REQUIREMENT: Provide only the number of lines in the data below that contain the string "conduction".

* * *

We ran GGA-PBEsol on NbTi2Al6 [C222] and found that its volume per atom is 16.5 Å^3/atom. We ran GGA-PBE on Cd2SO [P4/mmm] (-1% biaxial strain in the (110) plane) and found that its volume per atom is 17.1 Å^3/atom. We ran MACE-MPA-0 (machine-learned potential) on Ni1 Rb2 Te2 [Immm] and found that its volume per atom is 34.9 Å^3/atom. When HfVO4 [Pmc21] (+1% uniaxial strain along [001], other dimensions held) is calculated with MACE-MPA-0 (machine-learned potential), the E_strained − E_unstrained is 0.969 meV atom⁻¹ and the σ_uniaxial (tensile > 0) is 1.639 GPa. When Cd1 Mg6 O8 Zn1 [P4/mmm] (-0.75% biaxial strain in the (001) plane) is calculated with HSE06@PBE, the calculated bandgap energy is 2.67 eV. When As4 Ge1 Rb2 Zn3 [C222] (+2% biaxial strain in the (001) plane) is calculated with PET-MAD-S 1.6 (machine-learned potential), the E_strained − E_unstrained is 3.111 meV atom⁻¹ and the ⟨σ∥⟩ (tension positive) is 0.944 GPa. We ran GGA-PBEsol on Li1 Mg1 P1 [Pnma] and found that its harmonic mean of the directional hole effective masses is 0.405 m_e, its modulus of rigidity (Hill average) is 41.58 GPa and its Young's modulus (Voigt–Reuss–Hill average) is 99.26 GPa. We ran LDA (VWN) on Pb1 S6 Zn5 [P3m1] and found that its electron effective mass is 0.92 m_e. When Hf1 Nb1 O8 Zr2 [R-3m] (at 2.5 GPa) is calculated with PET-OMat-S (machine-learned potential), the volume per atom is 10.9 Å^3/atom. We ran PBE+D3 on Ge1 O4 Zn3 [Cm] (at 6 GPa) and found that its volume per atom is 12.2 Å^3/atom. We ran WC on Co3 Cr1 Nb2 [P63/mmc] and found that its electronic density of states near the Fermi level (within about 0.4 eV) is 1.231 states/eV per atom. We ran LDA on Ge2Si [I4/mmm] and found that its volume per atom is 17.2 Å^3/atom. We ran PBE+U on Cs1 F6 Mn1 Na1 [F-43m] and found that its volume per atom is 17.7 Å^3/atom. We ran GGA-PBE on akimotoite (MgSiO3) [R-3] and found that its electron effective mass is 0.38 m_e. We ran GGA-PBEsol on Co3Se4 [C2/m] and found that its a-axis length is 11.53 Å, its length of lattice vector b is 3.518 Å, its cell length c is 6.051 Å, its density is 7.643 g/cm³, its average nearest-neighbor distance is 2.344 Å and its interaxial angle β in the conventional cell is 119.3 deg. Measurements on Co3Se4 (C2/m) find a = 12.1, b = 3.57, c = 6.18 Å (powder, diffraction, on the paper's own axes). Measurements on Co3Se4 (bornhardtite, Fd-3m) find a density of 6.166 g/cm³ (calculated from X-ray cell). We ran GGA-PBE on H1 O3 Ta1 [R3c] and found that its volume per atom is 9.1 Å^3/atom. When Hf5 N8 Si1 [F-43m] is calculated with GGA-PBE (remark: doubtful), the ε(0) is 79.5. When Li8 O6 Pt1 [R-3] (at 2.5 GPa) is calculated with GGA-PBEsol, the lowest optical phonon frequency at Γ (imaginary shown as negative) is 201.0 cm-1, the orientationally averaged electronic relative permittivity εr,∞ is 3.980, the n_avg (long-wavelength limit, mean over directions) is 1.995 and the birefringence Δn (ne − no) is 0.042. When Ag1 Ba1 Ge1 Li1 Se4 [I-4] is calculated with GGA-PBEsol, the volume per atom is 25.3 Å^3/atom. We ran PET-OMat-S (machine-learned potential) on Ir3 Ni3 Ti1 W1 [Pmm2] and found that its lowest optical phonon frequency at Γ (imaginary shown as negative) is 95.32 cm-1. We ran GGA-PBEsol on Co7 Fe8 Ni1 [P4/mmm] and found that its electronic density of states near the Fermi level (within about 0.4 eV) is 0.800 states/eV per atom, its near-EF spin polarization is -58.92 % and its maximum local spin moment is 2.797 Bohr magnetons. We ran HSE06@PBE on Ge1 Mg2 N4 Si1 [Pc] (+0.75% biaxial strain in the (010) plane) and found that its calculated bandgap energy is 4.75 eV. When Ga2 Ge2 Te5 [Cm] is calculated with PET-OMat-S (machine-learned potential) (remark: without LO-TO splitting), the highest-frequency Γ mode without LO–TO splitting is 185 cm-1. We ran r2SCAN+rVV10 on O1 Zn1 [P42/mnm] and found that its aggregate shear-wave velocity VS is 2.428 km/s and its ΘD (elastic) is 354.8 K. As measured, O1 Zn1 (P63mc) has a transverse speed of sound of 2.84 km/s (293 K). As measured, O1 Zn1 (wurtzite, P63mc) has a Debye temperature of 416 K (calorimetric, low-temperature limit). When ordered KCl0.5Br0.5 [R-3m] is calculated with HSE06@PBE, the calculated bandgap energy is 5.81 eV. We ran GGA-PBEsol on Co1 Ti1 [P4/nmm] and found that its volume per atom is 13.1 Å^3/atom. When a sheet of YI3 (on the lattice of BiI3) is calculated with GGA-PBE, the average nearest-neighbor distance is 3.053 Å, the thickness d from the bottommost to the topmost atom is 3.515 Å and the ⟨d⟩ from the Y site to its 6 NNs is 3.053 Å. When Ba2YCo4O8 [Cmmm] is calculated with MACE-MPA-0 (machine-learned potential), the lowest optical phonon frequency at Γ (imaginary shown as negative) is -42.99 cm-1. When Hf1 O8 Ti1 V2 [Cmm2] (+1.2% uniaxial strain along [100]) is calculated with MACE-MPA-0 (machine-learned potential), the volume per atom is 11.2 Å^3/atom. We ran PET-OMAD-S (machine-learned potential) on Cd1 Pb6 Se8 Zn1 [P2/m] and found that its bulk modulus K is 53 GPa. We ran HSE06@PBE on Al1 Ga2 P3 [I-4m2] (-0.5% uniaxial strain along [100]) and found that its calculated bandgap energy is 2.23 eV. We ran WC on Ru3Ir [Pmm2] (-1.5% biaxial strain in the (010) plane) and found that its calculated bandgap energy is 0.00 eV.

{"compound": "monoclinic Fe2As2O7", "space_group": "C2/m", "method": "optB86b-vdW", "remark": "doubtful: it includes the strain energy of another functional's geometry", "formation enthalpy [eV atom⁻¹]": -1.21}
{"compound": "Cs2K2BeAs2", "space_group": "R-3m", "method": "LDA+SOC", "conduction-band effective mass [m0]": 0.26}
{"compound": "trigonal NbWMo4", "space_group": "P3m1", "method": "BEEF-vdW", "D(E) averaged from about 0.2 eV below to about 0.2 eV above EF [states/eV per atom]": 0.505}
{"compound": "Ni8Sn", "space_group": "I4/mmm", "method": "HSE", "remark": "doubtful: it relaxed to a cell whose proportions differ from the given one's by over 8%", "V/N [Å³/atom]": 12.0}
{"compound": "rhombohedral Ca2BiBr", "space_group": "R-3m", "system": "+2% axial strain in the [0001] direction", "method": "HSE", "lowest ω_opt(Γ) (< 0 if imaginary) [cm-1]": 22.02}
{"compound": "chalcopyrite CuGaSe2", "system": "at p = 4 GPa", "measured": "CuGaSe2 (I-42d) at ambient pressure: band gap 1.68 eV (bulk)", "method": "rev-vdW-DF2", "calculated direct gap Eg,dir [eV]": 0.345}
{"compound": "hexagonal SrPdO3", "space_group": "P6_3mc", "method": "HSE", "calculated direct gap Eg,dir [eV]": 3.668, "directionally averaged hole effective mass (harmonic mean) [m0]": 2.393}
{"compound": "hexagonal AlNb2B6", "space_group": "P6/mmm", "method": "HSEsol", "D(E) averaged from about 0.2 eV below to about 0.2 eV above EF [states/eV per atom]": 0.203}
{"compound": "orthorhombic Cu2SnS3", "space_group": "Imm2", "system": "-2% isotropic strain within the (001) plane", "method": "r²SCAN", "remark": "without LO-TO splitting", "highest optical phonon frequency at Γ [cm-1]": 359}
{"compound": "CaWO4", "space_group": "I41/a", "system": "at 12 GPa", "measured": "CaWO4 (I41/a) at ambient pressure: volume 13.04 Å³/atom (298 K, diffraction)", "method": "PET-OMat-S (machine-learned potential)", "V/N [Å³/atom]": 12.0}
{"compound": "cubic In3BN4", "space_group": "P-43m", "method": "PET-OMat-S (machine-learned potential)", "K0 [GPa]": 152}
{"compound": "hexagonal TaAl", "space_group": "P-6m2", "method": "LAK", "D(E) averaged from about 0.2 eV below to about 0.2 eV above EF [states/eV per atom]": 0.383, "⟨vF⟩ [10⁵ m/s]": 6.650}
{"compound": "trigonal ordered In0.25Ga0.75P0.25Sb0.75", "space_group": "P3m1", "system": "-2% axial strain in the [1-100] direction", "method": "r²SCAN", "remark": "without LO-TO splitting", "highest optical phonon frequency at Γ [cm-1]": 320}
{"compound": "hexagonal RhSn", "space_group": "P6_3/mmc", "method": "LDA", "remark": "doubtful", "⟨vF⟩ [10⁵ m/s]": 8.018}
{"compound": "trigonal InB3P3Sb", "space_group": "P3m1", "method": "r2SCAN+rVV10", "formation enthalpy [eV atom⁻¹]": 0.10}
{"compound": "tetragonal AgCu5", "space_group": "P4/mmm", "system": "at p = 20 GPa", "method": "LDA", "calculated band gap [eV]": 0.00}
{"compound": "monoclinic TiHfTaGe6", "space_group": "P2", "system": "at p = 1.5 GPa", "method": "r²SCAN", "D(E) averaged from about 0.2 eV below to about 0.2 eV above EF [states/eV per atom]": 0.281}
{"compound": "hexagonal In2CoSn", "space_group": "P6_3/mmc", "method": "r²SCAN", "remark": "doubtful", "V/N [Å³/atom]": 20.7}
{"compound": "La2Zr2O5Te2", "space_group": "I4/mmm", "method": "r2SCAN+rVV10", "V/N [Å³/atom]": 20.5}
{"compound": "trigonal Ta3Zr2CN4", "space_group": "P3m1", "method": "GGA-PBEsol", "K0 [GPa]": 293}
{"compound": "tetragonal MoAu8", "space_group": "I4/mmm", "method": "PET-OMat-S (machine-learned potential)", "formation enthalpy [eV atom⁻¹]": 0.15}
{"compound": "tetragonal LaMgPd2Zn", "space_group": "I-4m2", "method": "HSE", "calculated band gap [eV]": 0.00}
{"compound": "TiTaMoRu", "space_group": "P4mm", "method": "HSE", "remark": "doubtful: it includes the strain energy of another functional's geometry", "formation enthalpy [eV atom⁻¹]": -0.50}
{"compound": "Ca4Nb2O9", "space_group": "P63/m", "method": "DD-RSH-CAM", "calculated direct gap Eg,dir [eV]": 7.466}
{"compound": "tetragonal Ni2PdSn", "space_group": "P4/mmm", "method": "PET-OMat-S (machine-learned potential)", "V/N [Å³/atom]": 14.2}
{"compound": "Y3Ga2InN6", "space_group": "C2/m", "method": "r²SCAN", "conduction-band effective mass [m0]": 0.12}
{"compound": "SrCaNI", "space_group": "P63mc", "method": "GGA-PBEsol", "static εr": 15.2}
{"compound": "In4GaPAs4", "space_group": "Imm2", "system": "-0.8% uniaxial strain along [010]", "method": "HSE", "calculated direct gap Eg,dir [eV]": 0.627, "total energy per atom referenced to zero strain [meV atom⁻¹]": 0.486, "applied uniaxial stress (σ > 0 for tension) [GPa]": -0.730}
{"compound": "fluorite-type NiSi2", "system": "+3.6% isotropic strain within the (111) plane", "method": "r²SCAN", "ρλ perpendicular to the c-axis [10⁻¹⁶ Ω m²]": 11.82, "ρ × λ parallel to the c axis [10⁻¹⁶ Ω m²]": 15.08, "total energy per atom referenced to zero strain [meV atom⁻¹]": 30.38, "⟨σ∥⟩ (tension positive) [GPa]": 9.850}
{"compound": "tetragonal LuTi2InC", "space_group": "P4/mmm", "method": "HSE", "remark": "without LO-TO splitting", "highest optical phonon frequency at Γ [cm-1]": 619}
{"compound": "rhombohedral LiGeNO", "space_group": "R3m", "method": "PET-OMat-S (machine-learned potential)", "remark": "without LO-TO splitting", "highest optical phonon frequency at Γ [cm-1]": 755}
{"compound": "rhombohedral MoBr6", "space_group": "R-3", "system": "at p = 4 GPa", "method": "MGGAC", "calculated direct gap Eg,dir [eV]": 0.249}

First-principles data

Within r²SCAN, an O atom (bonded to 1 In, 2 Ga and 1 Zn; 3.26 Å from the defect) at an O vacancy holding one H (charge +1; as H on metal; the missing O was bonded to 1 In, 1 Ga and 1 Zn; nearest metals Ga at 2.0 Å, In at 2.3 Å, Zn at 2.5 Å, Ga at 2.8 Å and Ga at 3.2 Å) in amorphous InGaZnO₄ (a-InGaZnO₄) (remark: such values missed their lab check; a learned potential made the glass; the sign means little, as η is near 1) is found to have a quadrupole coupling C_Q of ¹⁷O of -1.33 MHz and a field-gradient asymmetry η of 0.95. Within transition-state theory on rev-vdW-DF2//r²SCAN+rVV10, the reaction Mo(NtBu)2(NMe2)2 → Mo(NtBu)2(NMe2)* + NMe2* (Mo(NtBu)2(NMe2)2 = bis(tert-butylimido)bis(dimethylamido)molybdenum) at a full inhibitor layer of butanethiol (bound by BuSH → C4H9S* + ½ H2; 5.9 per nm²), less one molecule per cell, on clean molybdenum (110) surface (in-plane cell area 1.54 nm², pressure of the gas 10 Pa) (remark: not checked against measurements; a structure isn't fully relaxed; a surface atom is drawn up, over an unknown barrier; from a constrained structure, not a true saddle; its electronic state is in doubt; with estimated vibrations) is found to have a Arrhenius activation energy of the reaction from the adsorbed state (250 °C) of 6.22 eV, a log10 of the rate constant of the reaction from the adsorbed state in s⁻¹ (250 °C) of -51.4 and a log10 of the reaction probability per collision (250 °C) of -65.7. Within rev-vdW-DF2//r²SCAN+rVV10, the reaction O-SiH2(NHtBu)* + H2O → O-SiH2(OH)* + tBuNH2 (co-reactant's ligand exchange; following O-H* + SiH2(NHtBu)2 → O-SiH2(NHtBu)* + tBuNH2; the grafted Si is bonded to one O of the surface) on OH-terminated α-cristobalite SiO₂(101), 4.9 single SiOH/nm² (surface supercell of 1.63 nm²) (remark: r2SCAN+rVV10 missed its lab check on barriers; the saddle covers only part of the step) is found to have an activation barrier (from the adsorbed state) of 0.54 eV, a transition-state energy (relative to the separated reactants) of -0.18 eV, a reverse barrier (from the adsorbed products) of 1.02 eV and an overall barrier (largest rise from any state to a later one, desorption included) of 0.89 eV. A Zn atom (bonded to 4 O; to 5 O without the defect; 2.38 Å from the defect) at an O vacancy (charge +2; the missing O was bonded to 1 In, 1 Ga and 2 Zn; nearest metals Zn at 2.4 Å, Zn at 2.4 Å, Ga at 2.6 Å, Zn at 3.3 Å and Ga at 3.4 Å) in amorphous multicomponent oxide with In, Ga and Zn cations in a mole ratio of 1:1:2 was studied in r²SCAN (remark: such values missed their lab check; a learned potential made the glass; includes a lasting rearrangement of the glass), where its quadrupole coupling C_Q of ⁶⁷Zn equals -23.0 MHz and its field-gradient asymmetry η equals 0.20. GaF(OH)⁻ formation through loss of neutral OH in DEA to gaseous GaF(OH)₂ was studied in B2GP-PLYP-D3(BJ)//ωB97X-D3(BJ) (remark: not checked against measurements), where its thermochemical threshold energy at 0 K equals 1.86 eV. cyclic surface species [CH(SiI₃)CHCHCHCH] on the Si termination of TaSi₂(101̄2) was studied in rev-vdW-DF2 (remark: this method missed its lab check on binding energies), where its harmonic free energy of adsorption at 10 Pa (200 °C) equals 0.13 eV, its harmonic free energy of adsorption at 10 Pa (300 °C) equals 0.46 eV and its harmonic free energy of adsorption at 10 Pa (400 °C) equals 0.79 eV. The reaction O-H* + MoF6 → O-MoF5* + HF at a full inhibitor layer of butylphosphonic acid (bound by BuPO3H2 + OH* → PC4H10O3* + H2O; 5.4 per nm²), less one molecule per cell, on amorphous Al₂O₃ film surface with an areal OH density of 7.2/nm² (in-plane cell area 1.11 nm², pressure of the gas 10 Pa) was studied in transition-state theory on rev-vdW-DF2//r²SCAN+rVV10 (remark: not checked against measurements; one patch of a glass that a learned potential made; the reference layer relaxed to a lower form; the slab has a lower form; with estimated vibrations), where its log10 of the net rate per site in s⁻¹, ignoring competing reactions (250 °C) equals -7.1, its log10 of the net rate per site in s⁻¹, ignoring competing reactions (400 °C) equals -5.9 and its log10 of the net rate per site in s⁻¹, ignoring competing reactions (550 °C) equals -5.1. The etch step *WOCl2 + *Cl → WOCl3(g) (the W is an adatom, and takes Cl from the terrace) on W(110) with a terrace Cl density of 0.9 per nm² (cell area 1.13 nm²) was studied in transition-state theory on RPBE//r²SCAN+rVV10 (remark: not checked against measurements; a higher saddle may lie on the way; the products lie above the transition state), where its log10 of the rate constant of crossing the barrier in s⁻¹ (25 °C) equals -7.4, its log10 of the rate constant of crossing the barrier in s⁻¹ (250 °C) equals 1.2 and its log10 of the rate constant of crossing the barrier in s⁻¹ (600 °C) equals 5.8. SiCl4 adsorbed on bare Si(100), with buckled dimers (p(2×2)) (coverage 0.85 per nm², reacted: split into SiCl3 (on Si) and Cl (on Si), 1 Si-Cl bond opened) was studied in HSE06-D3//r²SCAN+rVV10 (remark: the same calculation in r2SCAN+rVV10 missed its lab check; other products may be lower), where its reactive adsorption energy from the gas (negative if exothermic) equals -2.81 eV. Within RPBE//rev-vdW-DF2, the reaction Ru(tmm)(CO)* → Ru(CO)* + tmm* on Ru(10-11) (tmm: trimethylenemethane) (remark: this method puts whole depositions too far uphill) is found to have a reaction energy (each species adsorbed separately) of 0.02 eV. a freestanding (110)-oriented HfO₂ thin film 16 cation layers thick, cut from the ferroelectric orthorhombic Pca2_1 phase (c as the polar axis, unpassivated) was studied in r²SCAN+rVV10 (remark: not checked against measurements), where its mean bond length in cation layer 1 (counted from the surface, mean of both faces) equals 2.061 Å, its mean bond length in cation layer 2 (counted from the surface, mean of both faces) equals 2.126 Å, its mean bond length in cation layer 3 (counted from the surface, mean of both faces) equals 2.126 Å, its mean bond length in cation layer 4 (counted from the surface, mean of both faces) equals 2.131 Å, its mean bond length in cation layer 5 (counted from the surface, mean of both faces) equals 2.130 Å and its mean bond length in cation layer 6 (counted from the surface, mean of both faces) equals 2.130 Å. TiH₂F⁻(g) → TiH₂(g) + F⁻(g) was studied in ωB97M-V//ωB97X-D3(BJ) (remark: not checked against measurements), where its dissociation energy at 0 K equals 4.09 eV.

* * *

SOLUTION TO THE EXERCISE: 2